> _TASK OBJECTIVE_
From the entries below, work out the number of lines that hold the word "distance", and give that number alone.

---

First-principles data

Crystal	Space group	System	Theory	Remark	Result	experimental value
LaPd2P2	I4/mmm	-	DFT-LDA	doubtful: it includes the strain energy of another functional's geometry	formation energy from the elements -1.06 eV atom⁻¹	-
ScGe2SbTe5	P3m1, trigonal	-	DFT-LDA	-	calculated smallest direct gap 0.443 eV	-
ordered Mg1.5Cd1.5As2	P-42m, tetragonal	-	DFT (PBEsol)	-	crystallographic density D_x 4.850 g cm⁻³; average nearest-neighbor distance 2.685 Å; a 6.275 Å; c-axis lattice parameter 6.172 Å; average As-site bond length (6 nearest neighbors) 2.703 Å	-
La2YTaO7	Cmmm	-	SevenNet-0+D3(BJ) (machine-learned potential)	-	formation energy from the elements -3.42 eV atom⁻¹	-
HfGeSi2O8	I-4m2, tetragonal	-3% equibiaxial strain in (001)	DFT (PBEsol)	-	(001) out-of-plane strain 2.495 %	-
ordered Hf0.5Ti0.5O2	P21, monoclinic	-0.8% equibiaxial strain in (001)	PET-OMat-S (machine-learned potential)	-	strain-induced change in total energy 1.630 meV per atom; mean in-plane stress (negative in compression) -3.104 GPa	-
Mg2CeLa	Fm-3m, cubic	(001) plane strained biaxially by +1%, remaining dimensions unchanged	DFT (PBEsol)	-	net magnetization 0.23 Bohr magnetons per atom	-
TiPdSi2	P21/m	+1.6% biaxial strain in the (100) plane	revPBE	-	electronic DOS in a window of about ±0.2 eV centered on the Fermi energy 0.351 states/eV per atom	-
In3Al2GaP3As3	Cm	-1% uniaxial strain along [001]	DFT (PBEsol)	-	average electron effective mass 0.07 mₑ	-
Hg3Mg3SeTe5	P3m1, trigonal	-	HSE06 hybrid DFT	-	calculated band gap 0.96 eV	-
RbCa4AsO3	P-6m2, hexagonal	ε_[0001] = +1.6%, uniaxial	DFT (PBE)	-	volume 25.4 Å³/atom	-
Ge2OS	P-4m2, tetragonal	-	DFT-LDA	-	calculated band gap 0.00 eV	-
KBiSn2O6	P4/mmm	-	DFT (PBEsol)	-	formation energy from the elements -1.58 eV atom⁻¹	-
WCr3N4	P-6m2, hexagonal	-2.4% equibiaxial strain in (11-20)	DFT (PBE)	doubtful	electronic DOS in a window of about ±0.2 eV centered on the Fermi energy 0.648 states/eV per atom; strain-induced change in total energy 25.68 meV per atom; mean in-plane stress (negative in compression) -19.84 GPa	-
CuGaW2O8	P2	-2.4% uniaxial strain along [001]	r2SCAN+D3(BJ)	-	strain-induced change in total energy 4.561 meV per atom; axial stress under uniaxial loading (tensile positive) -5.670 GPa	-
MoReSe4	-	two-dimensional structure	rev-vdW-DF2	-	electron work function 4.52 eV	-
ordered Sn0.25Si0.75C	Amm2, orthorhombic	+1.6% uniaxial deformation along [100], cell otherwise fixed	GFN1-xTB (tight binding)	-	m_h* (harmonic average over directions) 0.826 mₑ; strain-induced change in total energy 3.695 meV per atom; axial stress under uniaxial loading (tensile positive) 6.279 GPa	-
ordered Si0.5Sn0.5	P63/mmc, hexagonal	-	revTPSS	doubtful: it includes the strain energy of another functional's geometry	total-energy difference E − E_P-3m1 56.51 meV per atom	-
KVSO6	P212121, orthorhombic	-	DFT-LDA	-	distance from vanadium to the furthest atom in its first coordination sphere 1.784 Å	-
MgCdZn8O10	P3m1, trigonal	+2% uniaxial deformation along [1-100], cell otherwise fixed	vdW-DF-C09	-	calculated band gap 0.31 eV	-
TlI	-	two-dimensional structure, biaxially strained in plane by +4.5%	SCAN	-	VBM depth below vacuum 5.83 eV	-
InBNSb	R3m, rhombohedral	using the InBNAs cell parameters	DFT-LDA	-	calculated band gap 0.00 eV	-
MnS	P63/mmc, hexagonal	-	DFT (PBEsol)	not the ground state	crystallographic density D_x 5.818 g cm⁻³; average nearest-neighbor distance 2.320 Å; a 3.172 Å; c-axis lattice parameter 5.698 Å; average Mn-site bond length (6 nearest neighbors) 2.320 Å	MnS (Fm-3m): density = 4 g/cm³ (green form)
Y3C2Br	P-3m1, trigonal	+1.5% equibiaxial strain in (0001)	DFT-LDA	-	lowest optical-branch frequency at the BZ center (negative for an imaginary mode) -128.3 cm⁻¹	-
ordered Zn0.5Cd0.5O	P4/mmm, tetragonal	under 3 GPa	DFT (PBEsol)	-	relative volume change -1.764 %	-
Ge6SSe2Te3	C2/m	-	mBJ	-	calculated smallest direct gap 0.501 eV	-
corundum V2O3	R-3c, rhombohedral	under 15 GPa	revPBE	-	electronic density of states at the Fermi level N(E_F) 0.163 states/eV per atom; near-E_F spin polarization 2.89 %; maximum local spin moment 0.878 μB	V2O3 (R-3c) at ambient pressure: ordered moment = 1.2 μB (for V)
AlB2P2As	Imm2, orthorhombic	ε_[010] = -2%, uniaxial	HSE06@PBE	doubtful: the step to a band edge, which was taken from another method's bands, may not hold here	calculated band gap 1.00 eV	-
hexagonal Na3Sb	-	-	GW (G0W0@PBE)	-	calculated smallest direct gap 1.018 eV	band gap = 1.1 eV (hexagonal, n-type photocathode)
CoNiGeSi	Pm, monoclinic	-1% equibiaxial strain in (001)	DFT (PBE)	-	electronic DOS in a window of about ±0.4 eV centered on the Fermi energy 0.416 states/eV per atom; strain-induced change in total energy 2.064 meV per atom; mean in-plane stress (negative in compression) -2.649 GPa	-
YPbPI2	P-6m2, hexagonal	-	r2SCAN meta-GGA	doubtful: it includes the strain energy of another functional's geometry	formation energy from the elements -0.73 eV atom⁻¹	-
ordered Si0.5Ge0.5	I212121, orthorhombic	-	r2SCAN meta-GGA	-	formation energy from the elements 0.01 eV atom⁻¹	-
Computed values

At the PBE level, orthorhombic Cs1 S1 Se1 Ti1 (space group Pmm2, #25) shows a magnetization M of 0.25 μB per atom. According to HSE06, NiAs-type CrSe (space group P63/mmc) (remark: not the ground state) has a magnetization M of 2.00 μB per atom. According to PBE, trigonal Co1 Fe3 Ni1 Pt1 (space group P3m1, #156) has a magnetization M of 1.72 μB per atom. At the optB86b-vdW level, hexagonal S4 Sb1 V1 (space group P63/mmc, #194) (in the SbVSe4 lattice) shows a magnetization M of 0.16 μB per atom. According to r2SCAN, orthorhombic O7 Sb1 V1 Y2 (space group Imma, #74) has a magnetization M of 0.00 μB per atom. According to PBE, monoclinic Cu1 O4 Zn3 (space group C2/m, #12) ((001) plane strained biaxially by -1.5%, remaining dimensions unchanged) has a magnetization M of 0.12 μB per atom. According to AM05, orthorhombic ordered Sr0.5Ca0.5RuO3 (space group Imm2, #44) (uniaxial strain ∥ [100]: +2%) has a magnetization M of 0.24 μB per atom. According to r2SCAN, rhombohedral silver chromium disulfide (space group R3m, #160) (uniaxial strain ∥ [0001]: -1%) has a magnetization M of 0.75 μB per atom. At the LAK level, hexagonal Co3 Cu3 Ni1 Zn1 (space group P-6m2, #187) shows a magnetization M of 0.78 μB per atom. According to LDA, hcp Ni (space group P63/mmc) (-1.6% uniaxial strain along [1-100]) has a magnetization M of 0.64 μB per atom. In experiments on unstrained Ni (Fm-3m), the saturation moment per atom is 0.604 μB (extrapolated to 0 K). According to optB88-vdW, monoclinic Pt1 S4 V1 (space group C2/m, #12) (in the VPtSe4 lattice) has a magnetization M of 0.19 μB per atom. At the PBEsol level, cubic Cr1 La2 Mn1 S6 (space group Fm-3m, #225) shows a magnetization M of 0.68 μB per atom. According to revPBE, face-centered cubic cobalt has a magnetization M of 1.70 μB per atom. Experimentally, it has a saturation moment per atom of 1.7 μB (close-packed cubic). At the PBE level, orthorhombic As3 Fe2 Mn3 Ru1 (space group Amm2, #38) (uniaxial strain ∥ [100]: +1.6%) shows a magnetization M of 1.39 μB per atom. According to PBE+U, monoclinic F6 Fe1 Li1 Na2 (space group P21/c, #14) has a magnetization M of 0.50 μB per atom. At the PBE+U level, rhombohedral Mn2 Na1 O8 Rh3 (space group R3m, #160) shows a magnetization M of 0.57 μB per atom. At the WC level, cubic Mn3Ga (space group Fm-3m) (spins ferromagnetic) shows a magnetization M of 0.81 μB per atom. When Mn3Ga (cubic D0_3, Fm-3m) is measured, the saturation moment per atom is 0.133 μB (film, 300 K, on V-buffered MgO, possible atomic disorder). At the PBEsol level, Ta4CrC5 (space group R-3m) (-1.5% biaxial strain in the (10-10) plane) (remark: doubtful) shows a magnetization M of 0.16 μB per atom. According to r2SCAN, CoCu (space group P-6m2) (+1% uniaxial strain along [11-20]) has a magnetization M of 0.91 μB per atom. According to vdW-DF-cx, orthorhombic Co2 Fe1 Mn1 Ni4 (space group Pmm2, #25) ([010], [001] shear strain component = +4.5%) has a magnetization M of 1.34 μB per atom. At the PBEsol level, cubic Cr1 O3 Pb1 (space group Pm-3m, #221) (in the PbVO3 lattice) shows a magnetization M of 0.40 μB per atom. According to PBE, cementite (iron carbide) (uniaxial strain ∥ [001]: +2%, transverse dimensions constant) has a magnetization M of 1.44 μB per atom. In experiments on unstrained Fe3C (cementite, Pnma), the saturation moment per atom is 1.2 μB (291 K, average per Fe atom at 18 C). At the r2SCAN level, monoclinic Co2 Cu3 K8 O10 (space group Cm, #8) shows a magnetization M of 0.30 μB per atom. According to PBE, Fe2RhNi (space group P4/mmm) (+1.5% uniaxial strain along [001], other dimensions held) has a magnetization M of 1.90 μB per atom. According to LAK, γ-HFeO2 (space group Cmcm, #63) (under 2.5 GPa) (remark: not the ground state) has a magnetization M of 1.25 μB per atom. According to WC, hexagonal Mo1 S4 V1 (space group P-6m2, #187) has a magnetization M of 0.12 μB per atom. According to mBJ, orthorhombic CCoTS (space group Fmm2, #42) (uniaxial strain ∥ [001]: +2%) has a magnetization M of 0.00 μB per atom. At the PBEsol level, monoclinic ordered Co2Si0.75Ge0.25 (space group Pm, #6) (spin-polarized, FM) shows a magnetization M of 0.15 μB per atom. According to PBE, Be4MnZn (space group F-43m) has a magnetization M of 0.45 μB per atom. At the PBEsol level, rutile-type manganese difluoride (+3.6% (001) biaxial strain) (remark: not the ground state) shows a magnetization M of 1.67 μB per atom. At the PBEsol level, monoclinic Co3 Pd1 (space group C2/m, #12) shows a magnetization M of 1.36 μB per atom. At the PBE level, KLaCrO4 (space group I4mm) (on the lattice of KLaMoO4) shows a magnetization M of 0.29 μB per atom.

First-principles data

Within vdW-DF3-opt1, Sr2MgSn3 (Cm) is found to have a formation energy per atom of -0.57 eV/atom.
In the lab, GeO2 (amorphous) shows a formation enthalpy of -128.4 kcal/mol, or -1.856 eV/atom (298 K). Within hybrid DFT (HSE06), GeO2 (Pbca) (remark: doubtful: it includes the strain energy of another functional's geometry) is found to have a formation energy per atom of -1.69 eV/atom.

---

> _ANSWER TO THIS EXERCISE_
3